From the first line to the last, restate the data word for word.

▶ **Data below**

□ □ □ □ □

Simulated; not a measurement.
{"formula": "PtSbSe4", "space_group": "C2/m", "property": "Bader charges", "method": {"name": "r²SCAN+rVV10, with Bader's analysis of the density", "program": "our DFT code", "known_error": "In our tests on over 100 crystals, our DFT code's and VASP's mean charges of an element differed by 0.01 e in the median, and by about 0.3 e at most, in perchlorates, where our DFT code's match a calculation with all the electrons."}, "notes": ["Sites are numbered by element in the order of the structure's list, and are given only where an element's atoms differ by 0.05 e or more.", "A Bader charge is not an oxidation state: in a salt it's usually smaller, and in an alloy it also counts how the atoms share the space.", "Our own script averages the atoms' charges, and gives any maximum of the density on a bond between two like atoms of a non-metal or metalloid to those atoms.", "Electrons between the atoms, as in an electride, count as an atom's unless the density has a maximum there.", "The values leave out spin–orbit coupling."], "structure": {"cell": {"a": 11.89, "b": 3.768, "c": 6.544, "beta": 101.05}, "sites": [["Pt", "2a", 0, 0, 0], ["Sb", "2d", 0, 0.5, 0.5], ["Se", "4i", 0.133, 0, 0.3494], ["Se", "4i", 0.3777, 0, 0.0955]], "relaxed_in": "r²SCAN+rVV10", "starting_structure": "a calculated one from the Alexandria database"}, "values": {"mean_charges_e": {"Pt": 0.18, "Sb": 1.09, "Se": -0.32}, "charges_of_unlike_sites_e": {"Se1": -0.4, "Se2": -0.24}, "mean_basin_volumes_Å3": {"Pt": 17.7, "Sb": 19.7, "Se": 26.6}}, "ground_state": {"method": "r²SCAN+rVV10", "program": "our DFT code", "energy_above_hull_meV_per_atom": 47, "magnetic_order": "none"}, "run_times": {"this_property": ["Our DFT code, r²SCAN+rVV10 single point with Bader charges (6 atoms, 756 k-points): 14 s on 16 vCPUs (AMD EPYC)."]}}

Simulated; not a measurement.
{"formula": "MnZnSb", "space_group": "P2_1/m", "property": "magnetic moments under pressure", "method": {"name": "r²SCAN, from cells of slightly less and more volume with the shape and atoms relaxed, at 0 K", "program": "dft", "known_error": "In our tests of r²SCAN on three strongly magnetic metals, the net moment's fall with pressure was within 12% of the measured one in two of them, but three times too small in YFe₂, and in 29 crystals whose d ln m/d ln V was 1 or more, another meta-GGA found no magnetic order in half, and typically differed by a factor of two in the rest."}, "notes": ["r²SCAN can give V, Cr or Mn moments that are too large, or that the real metal lacks, and may then make it far too soft. In one test, on ten metals in which a third or more of the atoms were of those elements and had at least 1 μB, three bulk moduli were 24 to 43% below the measured ones, and the rest within 18%.", "The values leave out spin–orbit coupling.", "The remaining notes are on the crystal's structure and ground state.", "r²SCAN can give a metal moments that are too large, or that the real one lacks, and can choose the wrong order.", "r²SCAN's large moments on Mn made several metals' volumes over 5% too large in our tests."], "caution": "The crystal's structure or ground state is in some doubt; see the notes after the results.", "structure": {"cell": {"a": 4.337, "b": 4.227, "c": 6.192, "beta": 91.81}, "sites": [["Mn", "2e", 0.2269, 0.25, 0.4994], ["Zn", "2e", 0.7369, 0.25, 0.2258], ["Sb", "2e", 0.7242, 0.25, 0.7881]], "relaxed_in": "r²SCAN", "starting_structure": "a calculated one from the Open Quantum Materials Database"}, "values": {"log_moment_slope_with_log_volume": 0.7, "hydrostatic_bulk_modulus_GPa": 55.0}, "ground_state": {"method": "r²SCAN", "program": "dft", "energy_above_hull_meV_per_atom": 38, "magnetic_order": "antiferromagnetic"}, "notes_on_the_results": {"notes": ["With 2% less and more volume (steps of 0.02 in ln V), and the shape and atoms relaxed, in the same magnetic order, the pressure changes by +1.15 and −1.05 GPa, which is a bulk modulus of 55.0 GPa. Each 1% of volume changes a by 0.47%, b by 0.41% and c by 0.13%, and the angles too.", "The integral of the spin density's size, which is 1.38 μB per atom, changes by −1.43% when squeezed and by +1.35% when stretched, so d ln m/d ln V is 0.70.", "The remaining notes are on the crystal's structure and ground state.", "The crystal's relaxation began in space group P4/nmm with 6 atoms in the primitive cell, and didn't keep that symmetry.", "Against the structure on which the magnetic orders were first compared, the lowest one's relaxation strains the crystal by up to 3.0% and shifts atoms by up to 0.11 Å."]}, "run_times": {"this_property": ["r²SCAN relaxation in a fixed cell, 7 runs (12 atoms, 400 k-points, spin-polarised): from 24 s (1 step) to 1.9 min (5 steps) on 16 vCPUs, summing to 7.1 min."]}}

□ □ □ □ □

▶ **Output of the task**
Simulated; not a measurement.
{"formula": "PtSbSe4", "space_group": "C2/m", "property": "Bader charges", "method": {"name": "r²SCAN+rVV10, with Bader's analysis of the density", "program": "our DFT code", "known_error": "In our tests on over 100 crystals, our DFT code's and VASP's mean charges of an element differed by 0.01 e in the median, and by about 0.3 e at most, in perchlorates, where our DFT code's match a calculation with all the electrons."}, "notes": ["Sites are numbered by element in the order of the structure's list, and are given only where an element's atoms differ by 0.05 e or more.", "A Bader charge is not an oxidation state: in a salt it's usually smaller, and in an alloy it also counts how the atoms share the space.", "Our own script averages the atoms' charges, and gives any maximum of the density on a bond between two like atoms of a non-metal or metalloid to those atoms.", "Electrons between the atoms, as in an electride, count as an atom's unless the density has a maximum there.", "The values leave out spin–orbit coupling."], "structure": {"cell": {"a": 11.89, "b": 3.768, "c": 6.544, "beta": 101.05}, "sites": [["Pt", "2a", 0, 0, 0], ["Sb", "2d", 0, 0.5, 0.5], ["Se", "4i", 0.133, 0, 0.3494], ["Se", "4i", 0.3777, 0, 0.0955]], "relaxed_in": "r²SCAN+rVV10", "starting_structure": "a calculated one from the Alexandria database"}, "values": {"mean_charges_e": {"Pt": 0.18, "Sb": 1.09, "Se": -0.32}, "charges_of_unlike_sites_e": {"Se1": -0.4, "Se2": -0.24}, "mean_basin_volumes_Å3": {"Pt": 17.7, "Sb": 19.7, "Se": 26.6}}, "ground_state": {"method": "r²SCAN+rVV10", "program": "our DFT code", "energy_above_hull_meV_per_atom": 47, "magnetic_order": "none"}, "run_times": {"this_property": ["Our DFT code, r²SCAN+rVV10 single point with Bader charges (6 atoms, 756 k-points): 14 s on 16 vCPUs (AMD EPYC)."]}}

Simulated; not a measurement.
{"formula": "MnZnSb", "space_group": "P2_1/m", "property": "magnetic moments under pressure", "method": {"name": "r²SCAN, from cells of slightly less and more volume with the shape and atoms relaxed, at 0 K", "program": "dft", "known_error": "In our tests of r²SCAN on three strongly magnetic metals, the net moment's fall with pressure was within 12% of the measured one in two of them, but three times too small in YFe₂, and in 29 crystals whose d ln m/d ln V was 1 or more, another meta-GGA found no magnetic order in half, and typically differed by a factor of two in the rest."}, "notes": ["r²SCAN can give V, Cr or Mn moments that are too large, or that the real metal lacks, and may then make it far too soft. In one test, on ten metals in which a third or more of the atoms were of those elements and had at least 1 μB, three bulk moduli were 24 to 43% below the measured ones, and the rest within 18%.", "The values leave out spin–orbit coupling.", "The remaining notes are on the crystal's structure and ground state.", "r²SCAN can give a metal moments that are too large, or that the real one lacks, and can choose the wrong order.", "r²SCAN's large moments on Mn made several metals' volumes over 5% too large in our tests."], "caution": "The crystal's structure or ground state is in some doubt; see the notes after the results.", "structure": {"cell": {"a": 4.337, "b": 4.227, "c": 6.192, "beta": 91.81}, "sites": [["Mn", "2e", 0.2269, 0.25, 0.4994], ["Zn", "2e", 0.7369, 0.25, 0.2258], ["Sb", "2e", 0.7242, 0.25, 0.7881]], "relaxed_in": "r²SCAN", "starting_structure": "a calculated one from the Open Quantum Materials Database"}, "values": {"log_moment_slope_with_log_volume": 0.7, "hydrostatic_bulk_modulus_GPa": 55.0}, "ground_state": {"method": "r²SCAN", "program": "dft", "energy_above_hull_meV_per_atom": 38, "magnetic_order": "antiferromagnetic"}, "notes_on_the_results": {"notes": ["With 2% less and more volume (steps of 0.02 in ln V), and the shape and atoms relaxed, in the same magnetic order, the pressure changes by +1.15 and −1.05 GPa, which is a bulk modulus of 55.0 GPa. Each 1% of volume changes a by 0.47%, b by 0.41% and c by 0.13%, and the angles too.", "The integral of the spin density's size, which is 1.38 μB per atom, changes by −1.43% when squeezed and by +1.35% when stretched, so d ln m/d ln V is 0.70.", "The remaining notes are on the crystal's structure and ground state.", "The crystal's relaxation began in space group P4/nmm with 6 atoms in the primitive cell, and didn't keep that symmetry.", "Against the structure on which the magnetic orders were first compared, the lowest one's relaxation strains the crystal by up to 3.0% and shifts atoms by up to 0.11 Å."]}, "run_times": {"this_property": ["r²SCAN relaxation in a fixed cell, 7 runs (12 atoms, 400 k-points, spin-polarised): from 24 s (1 step) to 1.9 min (5 steps) on 16 vCPUs, summing to 7.1 min."]}}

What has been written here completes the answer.